■ Quoted passage
····················

In ‘The Lean Manager’, Ballé & Ballé distinguish two different management styles: Traditional management (management through systems) and Lean Management (Management-based on solving problems). In this novel, a factory in France undergoes a Lean transformation in which the seven steps of management based on problem solving are completed. In addition, the three principles of continuous improvement are described: creating clear goals (1), five questions to manage Kaizen (2) and Genchi Genbutsu (3).
The Lean Manager in this novel describes the management style with the aim of continuous improvements to the process as follows: “I don’t need an IT to run my system and I don’t need a quality department in order to set quality procedures. I need someone who can tell me exactly what is happening, where and when things go wrong in the process, so I know where I can improve. ”

····················

According to the text on "The Lean Manager", in which country is the factory that undergoes a Lean transformation?

■ Source data
····················

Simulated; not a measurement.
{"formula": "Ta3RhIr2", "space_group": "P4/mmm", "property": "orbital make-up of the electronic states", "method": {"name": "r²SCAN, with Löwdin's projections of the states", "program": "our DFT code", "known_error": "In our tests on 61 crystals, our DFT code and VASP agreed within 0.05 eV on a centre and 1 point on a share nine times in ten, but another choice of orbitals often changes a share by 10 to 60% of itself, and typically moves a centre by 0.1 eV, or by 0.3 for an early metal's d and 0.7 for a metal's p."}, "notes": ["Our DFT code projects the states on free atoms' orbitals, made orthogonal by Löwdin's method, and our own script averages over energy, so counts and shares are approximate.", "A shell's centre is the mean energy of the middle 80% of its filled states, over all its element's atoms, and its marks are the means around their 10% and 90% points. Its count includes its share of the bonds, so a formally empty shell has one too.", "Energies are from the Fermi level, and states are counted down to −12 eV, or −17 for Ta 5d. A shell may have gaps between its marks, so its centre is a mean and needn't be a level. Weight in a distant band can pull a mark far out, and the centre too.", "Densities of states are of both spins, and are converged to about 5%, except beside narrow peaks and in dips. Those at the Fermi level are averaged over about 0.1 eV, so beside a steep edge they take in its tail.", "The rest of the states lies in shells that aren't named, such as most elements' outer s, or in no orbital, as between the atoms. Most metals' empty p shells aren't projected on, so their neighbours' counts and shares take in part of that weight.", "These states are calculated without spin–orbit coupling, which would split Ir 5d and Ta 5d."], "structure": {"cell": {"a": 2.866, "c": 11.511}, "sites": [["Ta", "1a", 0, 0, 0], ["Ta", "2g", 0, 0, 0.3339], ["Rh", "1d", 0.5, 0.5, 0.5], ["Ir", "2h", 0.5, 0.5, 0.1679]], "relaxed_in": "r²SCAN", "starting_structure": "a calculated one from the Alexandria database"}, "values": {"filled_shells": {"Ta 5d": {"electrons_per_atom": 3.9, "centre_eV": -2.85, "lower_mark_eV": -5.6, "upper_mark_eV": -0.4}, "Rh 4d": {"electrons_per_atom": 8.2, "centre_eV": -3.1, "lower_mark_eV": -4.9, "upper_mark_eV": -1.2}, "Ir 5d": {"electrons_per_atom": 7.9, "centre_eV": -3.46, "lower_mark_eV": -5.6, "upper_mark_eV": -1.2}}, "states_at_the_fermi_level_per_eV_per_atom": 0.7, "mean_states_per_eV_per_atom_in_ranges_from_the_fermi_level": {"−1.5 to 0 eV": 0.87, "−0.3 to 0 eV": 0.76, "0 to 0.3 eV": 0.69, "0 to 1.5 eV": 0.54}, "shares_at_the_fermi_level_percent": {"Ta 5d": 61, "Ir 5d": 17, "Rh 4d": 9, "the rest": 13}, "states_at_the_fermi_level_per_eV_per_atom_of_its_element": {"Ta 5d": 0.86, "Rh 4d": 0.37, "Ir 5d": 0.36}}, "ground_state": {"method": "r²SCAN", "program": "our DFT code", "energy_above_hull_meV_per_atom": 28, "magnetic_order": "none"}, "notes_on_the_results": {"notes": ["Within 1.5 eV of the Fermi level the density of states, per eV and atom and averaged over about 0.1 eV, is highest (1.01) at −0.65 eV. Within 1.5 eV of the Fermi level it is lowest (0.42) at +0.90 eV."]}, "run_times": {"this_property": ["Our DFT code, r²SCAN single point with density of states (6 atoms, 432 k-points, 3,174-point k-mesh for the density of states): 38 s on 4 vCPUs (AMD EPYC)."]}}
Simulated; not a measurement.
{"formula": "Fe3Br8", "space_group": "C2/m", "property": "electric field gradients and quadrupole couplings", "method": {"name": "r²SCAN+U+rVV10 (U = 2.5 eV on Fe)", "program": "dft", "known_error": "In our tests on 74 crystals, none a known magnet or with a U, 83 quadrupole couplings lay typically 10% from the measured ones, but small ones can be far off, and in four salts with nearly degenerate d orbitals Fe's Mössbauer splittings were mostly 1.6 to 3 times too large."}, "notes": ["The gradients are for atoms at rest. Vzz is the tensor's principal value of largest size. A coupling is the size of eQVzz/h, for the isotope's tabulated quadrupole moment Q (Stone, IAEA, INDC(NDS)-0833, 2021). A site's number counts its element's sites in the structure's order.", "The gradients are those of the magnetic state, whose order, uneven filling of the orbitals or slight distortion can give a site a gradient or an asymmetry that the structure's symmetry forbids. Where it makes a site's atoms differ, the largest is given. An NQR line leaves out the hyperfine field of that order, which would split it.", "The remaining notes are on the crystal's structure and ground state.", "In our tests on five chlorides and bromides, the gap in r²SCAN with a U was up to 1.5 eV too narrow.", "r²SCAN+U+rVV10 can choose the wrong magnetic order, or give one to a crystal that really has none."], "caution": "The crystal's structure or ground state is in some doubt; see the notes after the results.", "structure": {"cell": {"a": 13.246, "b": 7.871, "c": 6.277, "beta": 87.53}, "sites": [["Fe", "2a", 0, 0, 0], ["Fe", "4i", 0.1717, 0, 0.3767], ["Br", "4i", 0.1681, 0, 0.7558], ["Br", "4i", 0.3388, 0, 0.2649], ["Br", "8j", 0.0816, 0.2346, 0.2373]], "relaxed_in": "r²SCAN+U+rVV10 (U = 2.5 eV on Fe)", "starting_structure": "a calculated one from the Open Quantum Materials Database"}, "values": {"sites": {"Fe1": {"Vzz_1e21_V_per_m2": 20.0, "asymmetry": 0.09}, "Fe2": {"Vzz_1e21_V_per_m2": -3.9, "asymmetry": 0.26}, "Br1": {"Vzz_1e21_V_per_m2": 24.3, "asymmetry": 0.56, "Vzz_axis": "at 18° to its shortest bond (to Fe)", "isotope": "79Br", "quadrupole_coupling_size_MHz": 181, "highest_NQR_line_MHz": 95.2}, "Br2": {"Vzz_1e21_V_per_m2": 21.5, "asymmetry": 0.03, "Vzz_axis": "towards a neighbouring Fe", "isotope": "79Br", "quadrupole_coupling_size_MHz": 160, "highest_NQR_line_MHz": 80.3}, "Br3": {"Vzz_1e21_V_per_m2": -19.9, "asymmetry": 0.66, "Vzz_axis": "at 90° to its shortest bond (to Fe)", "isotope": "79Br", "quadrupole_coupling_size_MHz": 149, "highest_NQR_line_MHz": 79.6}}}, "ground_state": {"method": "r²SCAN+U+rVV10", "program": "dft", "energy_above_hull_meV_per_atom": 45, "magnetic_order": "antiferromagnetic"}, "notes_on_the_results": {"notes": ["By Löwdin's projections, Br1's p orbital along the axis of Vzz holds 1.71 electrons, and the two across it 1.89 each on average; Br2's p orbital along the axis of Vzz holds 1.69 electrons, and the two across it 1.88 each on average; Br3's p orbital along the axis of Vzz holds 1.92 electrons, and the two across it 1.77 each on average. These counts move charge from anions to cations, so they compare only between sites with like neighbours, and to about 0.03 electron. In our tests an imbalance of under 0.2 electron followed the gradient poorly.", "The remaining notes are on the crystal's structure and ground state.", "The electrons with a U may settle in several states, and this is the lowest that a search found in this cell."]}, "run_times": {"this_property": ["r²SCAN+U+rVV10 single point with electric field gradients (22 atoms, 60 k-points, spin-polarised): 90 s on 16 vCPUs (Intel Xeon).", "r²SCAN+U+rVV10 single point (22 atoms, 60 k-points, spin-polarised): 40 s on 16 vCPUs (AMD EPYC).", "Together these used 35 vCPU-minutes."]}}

····················

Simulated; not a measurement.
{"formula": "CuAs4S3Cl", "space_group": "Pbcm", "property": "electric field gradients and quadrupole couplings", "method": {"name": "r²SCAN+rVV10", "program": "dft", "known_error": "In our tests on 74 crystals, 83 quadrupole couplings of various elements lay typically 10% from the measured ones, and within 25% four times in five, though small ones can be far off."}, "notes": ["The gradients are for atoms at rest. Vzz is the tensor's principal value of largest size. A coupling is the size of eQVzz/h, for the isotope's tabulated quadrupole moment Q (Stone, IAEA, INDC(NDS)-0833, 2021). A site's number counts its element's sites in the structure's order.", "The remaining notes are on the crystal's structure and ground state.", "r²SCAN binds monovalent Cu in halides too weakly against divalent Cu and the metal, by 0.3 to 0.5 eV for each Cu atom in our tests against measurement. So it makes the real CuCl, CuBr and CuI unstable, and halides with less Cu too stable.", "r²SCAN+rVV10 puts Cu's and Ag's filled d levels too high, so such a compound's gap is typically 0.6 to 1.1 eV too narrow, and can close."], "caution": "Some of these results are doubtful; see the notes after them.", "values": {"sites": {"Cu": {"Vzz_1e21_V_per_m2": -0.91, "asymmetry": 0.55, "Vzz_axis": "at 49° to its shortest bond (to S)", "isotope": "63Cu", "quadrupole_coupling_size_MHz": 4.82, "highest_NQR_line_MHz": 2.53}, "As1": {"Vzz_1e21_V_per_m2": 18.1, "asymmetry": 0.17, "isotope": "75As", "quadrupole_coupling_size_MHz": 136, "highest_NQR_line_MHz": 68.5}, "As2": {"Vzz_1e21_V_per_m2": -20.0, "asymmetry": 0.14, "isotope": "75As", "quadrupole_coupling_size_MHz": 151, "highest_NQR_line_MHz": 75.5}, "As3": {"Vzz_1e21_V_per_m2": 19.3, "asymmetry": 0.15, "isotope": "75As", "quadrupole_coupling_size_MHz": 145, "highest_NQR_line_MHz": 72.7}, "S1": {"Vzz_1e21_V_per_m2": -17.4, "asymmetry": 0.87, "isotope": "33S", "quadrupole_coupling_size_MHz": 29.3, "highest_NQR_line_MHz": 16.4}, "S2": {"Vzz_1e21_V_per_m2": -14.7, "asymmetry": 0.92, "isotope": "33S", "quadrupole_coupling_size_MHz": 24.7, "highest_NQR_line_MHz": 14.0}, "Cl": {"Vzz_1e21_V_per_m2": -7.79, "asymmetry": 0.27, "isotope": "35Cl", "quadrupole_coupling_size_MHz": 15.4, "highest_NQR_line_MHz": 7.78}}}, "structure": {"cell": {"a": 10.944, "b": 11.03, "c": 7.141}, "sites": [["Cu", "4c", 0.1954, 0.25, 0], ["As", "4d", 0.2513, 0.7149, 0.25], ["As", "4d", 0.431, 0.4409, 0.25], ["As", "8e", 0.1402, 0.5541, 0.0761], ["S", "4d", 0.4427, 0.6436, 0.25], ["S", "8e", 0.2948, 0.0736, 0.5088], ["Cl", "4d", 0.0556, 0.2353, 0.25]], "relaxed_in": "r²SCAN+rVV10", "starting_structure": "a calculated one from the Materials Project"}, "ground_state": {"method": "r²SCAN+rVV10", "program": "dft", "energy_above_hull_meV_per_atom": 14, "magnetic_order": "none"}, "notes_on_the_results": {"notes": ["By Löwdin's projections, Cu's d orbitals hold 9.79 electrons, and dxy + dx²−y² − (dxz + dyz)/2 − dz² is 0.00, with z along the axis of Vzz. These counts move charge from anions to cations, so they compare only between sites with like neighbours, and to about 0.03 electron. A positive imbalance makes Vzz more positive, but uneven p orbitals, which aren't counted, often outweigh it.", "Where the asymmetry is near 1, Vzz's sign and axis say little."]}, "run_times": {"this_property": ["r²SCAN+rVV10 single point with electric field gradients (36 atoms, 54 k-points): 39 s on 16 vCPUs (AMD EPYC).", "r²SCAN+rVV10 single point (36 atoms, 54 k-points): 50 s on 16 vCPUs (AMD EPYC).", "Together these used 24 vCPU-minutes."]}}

····················

■ Response
France